For me, that moment is clear and focused, like looking into a microscope and being aware that my life up to that second just blinked out of existence, like the popping sting of a light bulb filament burning out.
My life ended when I looked up at the ultrasound screen in that dark room, moments after we were told she was a she, and the technician paused her wand at my baby’s beating heart. “That’s it,” the nurse said, “all four valves, beating hard. Looks good.”
In the shadowy haze of that radar, my baby’s heart fluttered like a moth and in that split second everything that came before—everything—disappeared. Poof. Gone. In a heart beat, because of a heartbeat.

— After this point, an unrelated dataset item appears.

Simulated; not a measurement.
{"formula": "ScAl7N8", "space_group": "Cm", "property": "a dopant's or impurity's charge states, levels and formation energy", "of": {"defect": "interstitial B"}, "series": ["Guests between the atoms in ScAl7N8 (Cm)", "B between the atoms in different crystals"], "results": {"r²SCAN": {"method": {"name": "r²SCAN supercell at one k-point, searched from several starting structures in PBEsol, corrected for its size, and set against HSE06's band edges, with the energies of the states that are stable or nearly so from a larger supercell of 128 atoms", "program": "VASP 6.6.1 for the supercells and the alignment of the band edges, and our DFT code for the host's permittivities, gap in HSE06 and competing phases, with our own scripts for the search, the relaxations and the size correction", "known_error": "As it's run here, against 10 measured levels of interstitials (all in Si or Ge), this method was 0.08 eV off on average, or 7% of the gap (18% at worst), where guessing mid-gap is 27% off. Any that it didn't find in the gap (2) count as at its edge. That passed our mark. The tests of the method as it's run here weren't blind: the calculation, and our rules for which values count, were refined after results on those cases had been seen, though nothing was fitted to them. Formation energies were checked only for 8 interstitial 3d metals in Si, and were 0.43 eV (16%) from measured ones on average, and mostly too low.", "formation_energies": "They are VASP's, all raised by 0.01 eV, which is our DFT code's difference from it on single points at a charge of +2, each with its own elements. That is because VASP's PAW files here are lighter."}, "values": {"host_band_gap_in_HSE06_eV": 5.35, "stable_charges": [3, 2, 1, -1, -2, -3], "further_charges_may_be_stable": true, "transition_levels": [{"charges": "+3/+2", "above_valence_band_eV": 2.45, "below_conduction_band_eV": 2.9}, {"charges": "+2/+1", "above_valence_band_eV": 3.09, "below_conduction_band_eV": 2.25}, {"charges": "+1/-1", "above_valence_band_eV": 4.41, "below_conduction_band_eV": 0.93}, {"charges": "-1/-2", "above_valence_band_eV": 4.64, "below_conduction_band_eV": 0.7}, {"charges": "-2/-3", "above_valence_band_eV": 5.12, "below_conduction_band_eV": 0.23}], "formation_energy_with_fermi_level_at_valence_band_top_eV": {"+3": -4.74, "+2": -2.29, "+1": 0.8, "0": 5.26, "-1": 9.62, "-2": 14.27, "-3": 19.38}, "formation_energy_with_fermi_level_in_mid_gap_eV": 3.06, "growth_for_these_energies": {"favours_the_defect": "most", "chemical_potentials_from_elements_at_0_K_eV": {"B": -0.37}, "in_equilibrium_with": ["the phases into which the crystal would decompose, in its place", "solid ScB₂ from the Materials Project", "solid BN from the Materials Project", "solid ScN from the Materials Project"]}, "unpaired_electrons": {"+3": 0, "+2": 1, "+1": 0, "-1": 2, "-2": 1, "-3": 0}, "capture_of_a_carrier": {"charge_before": 3, "captures": "electron", "zero_phonon_line_eV": 2.9, "relaxation_energy_eV": 0.85, "mean_phonon_energy_meV": 72, "huang_rhys_factor": 11.7, "classical_barrier_to_nonradiative_capture_eV": 1.25, "emission_peak_if_radiative_eV": 2.05, "emission_width_at_300_K_eV": 0.62}}, "bader_charges": {"method": "Bader's partition of r²SCAN's density in our DFT code, on VASP's structures and spins, in units of e. They are usually much smaller than formal charges.", "by_the_cell's_charge": {"+3": {"guest": 2.24, "nearest_neighbours": [{"element": "N", "count": 3, "mean_charge": -2.4, "in_the_perfect_crystal": -2.34}]}, "+2": {"guest": 1.63, "nearest_neighbours": [{"element": "N", "count": 3, "mean_charge": -2.42, "in_the_perfect_crystal": -2.34}]}, "+1": {"guest": 0.85, "nearest_neighbours": [{"element": "N", "count": 3, "mean_charge": -2.4, "in_the_perfect_crystal": -2.34}]}, "−1": {"guest": -0.76, "nearest_neighbours": [{"element": "N", "count": 1, "mean_charge": -2.27, "in_the_perfect_crystal": -2.49}]}, "−2": {"guest": -1.23, "nearest_neighbours": [{"element": "N", "count": 1, "mean_charge": -2.3, "in_the_perfect_crystal": -2.49}]}, "−3": {"guest": -1.9, "nearest_neighbours": [{"element": "N", "count": 1, "mean_charge": -2.4, "in_the_perfect_crystal": -2.49}]}}}, "second_code": {"method": "Our DFT code repeated the stable states in r²SCAN as single points on VASP's structures and spins, with its own PAW files and its own energies of the elements. It then searched each for a lower electronic state, with the spin free and the atoms held. The structures, the band edges, any change in a larger supercell and any hydrogen-like estimate are taken from the first calculation, so those aren't checked.", "levels_above_valence_band": {"(+3/+2)": {"VASP_eV": 2.45, "dft_eV": 2.49, "difference_as_percent_of_the_gap": 0.8}, "(+2/+1)": {"VASP_eV": 3.09, "dft_eV": 3.1, "difference_as_percent_of_the_gap": 0.2}, "(+1/−1)": {"VASP_eV": 4.41, "dft_eV": 4.4, "difference_as_percent_of_the_gap": -0.2}, "(−1/−2)": {"VASP_eV": 4.64, "dft_eV": 4.62, "difference_as_percent_of_the_gap": -0.4}, "(−2/−3)": {"VASP_eV": 5.12, "dft_eV": 5.08, "difference_as_percent_of_the_gap": -0.6}}, "formation_energy_from_the_elements_in_mid_gap": {"VASP_eV": 2.68, "dft_eV": 2.69, "difference_as_percent": 0.4}, "search_by_charge": {"+3": "It found no state more than 0.05 eV lower.", "+2": "It found no state more than 0.05 eV lower.", "+1": "It found no state more than 0.05 eV lower.", "−1": "It found no state more than 0.05 eV lower.", "−2": "It found no state more than 0.05 eV lower.", "−3": "It found no state more than 0.05 eV lower."}}, "g0w0": {"method": "Our DFT code ran G₀W₀ from r²SCAN, without spin–orbit coupling, on the host's own cell, with a k-mesh of 3×3×3, and on the defect's closed shells, with the supercell's 64 sites and one k-point. A closed shell's quasiparticle gives the level with the atoms held, and our own code corrects that for the cell's size, taking its charge as a point. VASP's energy of the relaxation that follows is added where an electron leaves, and subtracted where one arrives. A level that takes several electrons at once is the mean of its steps. These levels weren't converged in the cell's size or checked against measurements, and a d or f level can depend strongly on the functional from which G₀W₀ starts.", "host's_gap_eV": 5.98, "levels": {"(+3/+2)": {"r²SCAN's_level_as_percent_of_HSE06's_gap": 46, "G₀W₀'s_level_above_its_valence_band_eV": 2.82, "as_percent_of_its_gap": 47, "steps": [{"from_charge": 3, "to_charge": 2, "G₀W₀'s_level_with_the_atoms_held_eV": 3.66, "r²SCAN's_relaxation_energy_eV": 0.85}]}, "(+2/+1)": {"r²SCAN's_level_as_percent_of_HSE06's_gap": 58, "G₀W₀'s_level_above_its_valence_band_eV": 3.28, "as_percent_of_its_gap": 55, "steps": [{"from_charge": 1, "to_charge": 2, "G₀W₀'s_level_with_the_atoms_held_eV": 2.23, "r²SCAN's_relaxation_energy_eV": 1.02, "change_in_a_larger_supercell_eV": 0.02}]}, "(−2/−3)": {"r²SCAN's_level_as_percent_of_HSE06's_gap": 96, "G₀W₀'s_level_above_its_valence_band_eV": 5.36, "as_percent_of_its_gap": 90, "steps": [{"from_charge": -3, "to_charge": -2, "G₀W₀'s_level_with_the_atoms_held_eV": 4.41, "r²SCAN's_relaxation_energy_eV": 1.07, "change_in_a_larger_supercell_eV": -0.11}]}}}}, "HSE06": {"method": {"name": "HSE06 supercell at one k-point, with the atoms relaxed from where r²SCAN left them after a search in PBEsol, and corrected for its size, with r²SCAN's changes of energy in a larger supercell of 128 atoms", "program": "Our DFT code, after the semilocal runs in VASP 6.6.1, with our own scripts for the search, the relaxations and the size correction", "known_error": "As it's run here, against 9 measured levels of interstitials (all in Si or Ge), this method was 0.13 eV off on average, or 12% of the gap (28% at worst), where guessing mid-gap is 26% off. Any that it didn't find in the gap (2) count as at its edge. That missed our pass mark, since it lacked over a fifth of the levels. It gave no value for 1 more. The tests of the method as it's run here weren't blind: the calculation, and our rules for which values count, were refined after results on those cases had been seen, though nothing was fitted to them."}, "values": {"host_band_gap_eV": 5.38, "stable_charges": [3, 2, 1, -1, -2, -3], "transition_levels": [{"charges": "+3/+2", "above_valence_band_eV": 2.49, "below_conduction_band_eV": 2.89}, {"charges": "+2/+1", "above_valence_band_eV": 2.97, "below_conduction_band_eV": 2.4}, {"charges": "+1/-1", "above_valence_band_eV": 4.44, "below_conduction_band_eV": 0.94}, {"charges": "-1/-2", "above_valence_band_eV": 4.51, "below_conduction_band_eV": 0.86}, {"charges": "-2/-3", "above_valence_band_eV": 4.99, "below_conduction_band_eV": 0.39}], "capture_of_a_carrier": {"charge_before": 3, "captures": "electron", "zero_phonon_line_eV": 2.89, "relaxation_energy_eV": 0.82, "mean_phonon_energy_meV": 72, "huang_rhys_factor": 11.4,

They don’t tell you that in the books. They don’t tell you that your new world suddenly becomes hyper-sharp. The lenses I used to filter life changed. My wife began walking that thin line between nesting and hoarding. All the furniture in our house suddenly had sharp corners.
Everything became more important, and nothing was important anymore.
Now, as we near what we call the end of the beginning, I’m only able to realize how different it all is in retrospect. Any doubts I may have harbored about my ability to be a good man and good father are now full blown panic attacks; that is if I have the time to think about it. But I have new tools at my disposal as well, new ways to stay grounded in the moment.
For example, tonight, as I lay in bed feeling the weight of the future on my back, I’ll turn over and place my hand on my wife’s belly. And when my daughter moves and I feel her on my fingertips, I’ll think of that beating heart as a compass that I can follow toward my new life.